Do these statements agree with the post about Mr Obama? 1. The writer says that nothing is more puerile than the incantation "Can't Stop the Signal." 2. The writer dislikes Mr Obama's economic views. 3. The writer considers Mr Obama an Ally of the United Kingdom. For each one, answer yes or no and quote the words from the post that decide it.

(Beginning of Passage to read)

There are few things more puerile …

Jun 13, 2012 20:17


… than that inane, smug, adolescent incantation of ‘Can’t Stop the Signal’: at once twee, subliterate, and counterproductively annoying.



Note that I say ‘few’: not, ‘none’; whereby hangs a tale.

It is I think generally known that I do not much like Mr Obama. I don’t like his politics, I don’t like his economic views, such as they are, and I particularly don’t like his idea of what constitutes being an Ally. His treatment of the Right Honourable the Member for Kirkcaldy and Cowdenbeath, what time that very Gordon Brown MP (for it was he) was HM First Lord of the Treasury, was contemptible and unforgiveable: barracking prime ministers is my job, not his. And I consider - as anyone watching the EU crisis, the Falklands, and anything else, frankly, must consider - Mr Obama (and his administration) to be not merely not an Ally, but an actual enemy to the Crown and the United Kingdom.

(End of Passage to read)
(Beginning of Exercise data)

Computed values

Crystal & Space group & Case & Functional & Remark & Result & lab value \\
\hline
GdKMo₂O₈ & P-1, triclinic & - & PBE+U & - & net magnetic moment μ 0.58 μB/atom & - \\
CrMoN2 & P3m1 & -3% uniaxial strain along [1-100], other dimensions held & TPSS & - & N(E) within ~0.4 eV of E_F 0.519 states/eV per atom; strain-induced change in total energy 15.27 meV per atom; uniaxial tensile stress (negative in compression) -18.22 GPa & - \\
Co₆Ga₂Mn₃Si & P-3m1, trigonal & - & DFT-PBEsol & - & N(E) within ~0.4 eV of E_F 0.488 states/eV per atom; maximum spin magnetic moment on a single atom 2.739 μ_B & - \\
InS₆Sb₃ & R3m, rhombohedral & - & PBE+D3(BJ) & - & lattice constant a 3.868 angstrom; length of lattice vector c 53.80 angstrom; density 4.806 g/cm³; average nearest-neighbor distance 2.670 angstrom; smallest first-neighbour distance of antimony 2.649 angstrom; maximum first-shell Sb–neighbour separation r_max 2.875 angstrom & - \\
GaLuSn & Imma, orthorhombic & - & revPBE & - & V/N 24.2 Å3/atom & - \\
Ge₂Si & I4/mmm, tetragonal & - & DFT-r2SCAN & - & V/N 19.0 Å3/atom & - \\
Sb₂Te₃ & - & atomically thin sheet & r2SCAN+D3(BJ) & - & ionization potential (IP) 5.04 eV & - \\
CNNb₂ & R-3m, rhombohedral & under biaxial strain of +3.6% in the (0001) plane & DFT-PBE & - & N(E) within ~0.2 eV of E_F 0.448 states/eV per atom & - \\
VNbCSi & R3m & - & optB88-vdW & - & theoretical band gap 0.00 eV & - \\
ordered Si₀.₅Ge₀.₅ & Pm, monoclinic & - & GFN1-xTB (tight binding) & - & V/N 23.1 Å3/atom & - \\
LaLuO₃ & P3m1, trigonal & under biaxial strain of +3% in the (0001) plane, other dimensions fixed & HSE03 & - & theoretical E_g^dir 5.084 eV & unstrained LaLuO3 (perovskite, Pnma): optical gap = 5.6 eV \\
BaO₆SrZr₂ & Fm-3m, cubic & using the BaSrTi₂O₆ cell parameters & DFT-PBEsol & - & theoretical E_g^dir 3.394 eV & - \\
RuCo & R-3m & - & DFT-PBEsol & not the ground state & net magnetic moment μ 0.55 μB/atom & - \\
In₃PSb₂ & I-4m2, tetragonal & under biaxial strain of +1.5% in the (001) plane & PBE+D3(BJ) & - & strain-induced change in total energy 2.717 meV per atom; average in-plane stress (tensile positive) 0.887 GPa & - \\
HfTiS2Se2 & - & sheet, +2% biaxial strain in its plane & DFT-PBEsol & - & average nearest-neighbor distance 2.503 angstrom; distance between the outermost atomic planes 3.187 angstrom; smallest first-neighbour distance of selenium 2.572 angstrom; maximum first-shell Se–neighbour separation r_max 2.644 angstrom & - \\
FeNi₃ & R-3m, rhombohedral & under biaxial strain of +1.5% in the (0001) plane & DFT-PBEsol & - & out-of-plane strain normal to (0001) -0.791 % & - \\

(End of Exercise data)

## Written answer
1. No: "Note that I say ‘few’: not, ‘none’"
2. Yes: "I don’t like his economic views, such as they are"
3. No: "not merely not an Ally, but an actual enemy to the Crown and the United Kingdom"